YOUR TASK =>
According to the email thread about stack size, what stack size hint did the people who ported XFree86 to QNX 4.x give the Watcom linker for the server?

(TEXT)

2003-07-08 Thread mnicolet
- Original Message -
From: Matthieu Herrb [EMAIL PROTECTED]
To: [EMAIL PROTECTED]
Sent: Tuesday, July 08, 2003 3:52 AM
Subject: Re: stack size


 mnicolet wrote (in a message from Tuesday 8)
   May be this question is not strictly suited to this list, but I see
lots of
   people contributing from lots of different platforms.
   The question regards to stack space management under different
platforms, or
   execution models.

 On Unix-like systems (and I guess in modern MS Window too) the virtual
 memory system allows to allocate a large stack for each process. Real
 memory is used only as stack grows and as virtual addresses need to
 have real memory pages vired to them.

 There still is a physical fixed stack size limit, but it's generally
 set quite high.

 I don't know any system without shared memory that would behave this
 way. In VxWorks you specify the stack size at task creation and it's
 allocating memory from the global pool.

I forget to mention: QNX does use virtual memory, ( reliyng on the processor
for actual memory management ) but no disk paging.
So it behaves like VxWorks, i.e, early and _true_ stack allocation.

 Matthieu

Thank you.
You answered me what I was expecting: no system allows for a true or full
dynamic stack size.
Another wording: on every system one could reach some stack limit, and
therefore one migth care about this figure.
So, my true question comes into scene.
The people who ported XFree86 to QNX 4.x setted the stack size hint to the
Watcom linker to 4 Mb ( yes, 4 Mb ) for the server.
I am wondering why a so high figure. I tried to grep the sources searching
for some form of alloca usage ( the native one or a home brew, Postgresql
style ) without success. In fact, all what is malloc and free related is
coded using macros, which even appear redefined for some modules.
But what I cannot figure simply is the possible recursions, and/or giant
local objects.
Is there a true need for such stack size ?

(End TEXT)
(DATA BELOW)

{"highest_filled": -3.99, "lowest_empty": -3.47}}, "dipole_e_Å": 0.16, "positions_Å": "Si122 5.71 7.69 15.13; Si123 9.75 7.68 15.24; S139 7.69 7.69 13.74; Si151 7.68 5.69 12.34; Si155 7.68 9.69 12.34"}, {"state": "S in the top atomic layer, without that site's H", "formula": "Si₂₂₃H₄₇S", "forms_relaxed_by_dft": 1, "bonded_neighbours_Å": {"S11": "Si12 2.29, Si23 2.32, Si27 2.36"}, "loewdin_charges_e": {"S11": -0.16, "mean of all atoms": 0.04}, "moments_muB": {"cell": 1.0, "Si27": 0.11}, "gap_eV": {"r²SCAN+rVV10": 0.13, "HSE06-D3(BJ)": 0.26}, "band_edges_from_the_vacuum_eV": {"r²SCAN+rVV10": {"highest_filled": -3.74, "lowest_empty": -3.61}, "HSE06-D3(BJ)": {"highest_filled": -3.69, "lowest_empty": -3.44}}, "dipole_e_Å": 0.32, "positions_Å": "S11 8.40 7.67 24.34; Si12 10.69 7.68 24.37; Si23 7.86 5.72 23.19; Si27 7.84 9.66 23.20"}, {"state": "H₂ in the gas", "formula": "H₂", "bonded_neighbours_Å": {"H1": "H2 0.74"}, "loewdin_charges_e": {"H1": 0.04, "mean of all atoms": 0.04}, "homo_lumo_gap_eV": {"r²SCAN+rVV10": 10.91, "HSE06-D3(BJ)": 11.48}}]}, "notes_on_the_results": {"doubts": ["As DFT relaxed the state “S in the top atomic layer”, S11–Si12 parted.", "The slab is bonded otherwise in the state “S in the top atomic layer” than in “S in the ninth atomic layer” (S11–Si12 parted), so the energy between them includes that rebuilding.", "The slab is bonded otherwise in the state “S in the third atomic layer (under a dimer row)” than in “S in the ninth atomic layer” (Si23–S39 parted), so the energy between them includes that rebuilding.", "In the state “S in the second atomic layer”, S23–Si38 has opened to 2.87 Å, so the dopant doesn't have all of that site's bonds."]}, "run_times": ["r²SCAN+rVV10 relaxation in our DFT code, with the learned potential PET-MAD choosing the steps, 15 runs (272 atoms): 116 to 815 s each on 16 vCPUs (AMD EPYC, Intel Xeon).", "r²SCAN+rVV10 single point in our DFT code, with a search for lower electronic states, 12 runs (271 to 272 atoms): 200 to 1,628 s each on 16 vCPUs (AMD EPYC, Intel Xeon, Intel Xeon 6975P-C).", "a run of our DFT code that needed more memory, 5 runs (271 to 272 atoms): 319 to 2,709 s each on 16 vCPUs (AMD EPYC, Intel Xeon, Intel Xeon 6975P-C).", "r²SCAN+rVV10 single point in our DFT code, with a search for lower electronic states, 4 runs (272 atoms): 462 to 667 s each on 32 vCPUs (AMD EPYC, AMD EPYC 9755).", "r²SCAN+rVV10 relaxation in our DFT code, with the learned potential PET-MAD choosing the steps (271 atoms): 595 s on 32 vCPUs (Intel Xeon).", "r²SCAN+rVV10 relaxation of a molecule in our DFT code, with the learned potential PET-MAD choosing the steps (2 atoms): 15 s on 8 vCPUs (AMD EPYC).", "r²SCAN+rVV10 single point of a molecule in our DFT code, with a search for lower electronic states (2 atoms): 18 s on 8 vCPUs (AMD EPYC).", "rev-vdW-DF2 single point in our DFT code, with a search for lower electronic states, 9 runs (271 to 272 atoms): 153 to 1,050 s each on 16 vCPUs (AMD EPYC, Intel Xeon, Intel Xeon 6975P-C, Intel Xeon Platinum 8488C).", "RPBE single point in our DFT code, with a search for lower electronic states, 9 runs (271 to 272 atoms): 165 to 1,566 s each on 16 vCPUs (AMD EPYC, Intel Xeon).", "HSE06-D3(BJ) single point in our DFT code, with a search for lower electronic states, 9 runs (271 to 272 atoms): 36 to 43 s each on one H100.", "rev-vdW-DF2 single point of a molecule in our DFT code, with a search for lower electronic states (2 atoms): 9 s on 8 vCPUs (AMD EPYC).", "RPBE single point of a molecule in our DFT code, with a search for lower electronic states (2 atoms): 6 s on 8 vCPUs (AMD EPYC).", "HSE06-D3(BJ) single point of a molecule in our DFT code, with a search for lower electronic states (2 atoms): 9 s on 8 vCPUs (AMD EPYC).", "ωB97M-V single point of a molecule in our DFT code, with a search for lower electronic states (2 atoms): 22 s on 8 vCPUs (AMD EPYC)."]}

(End DATA BELOW)

WRITTEN ANSWER =>
4 Mb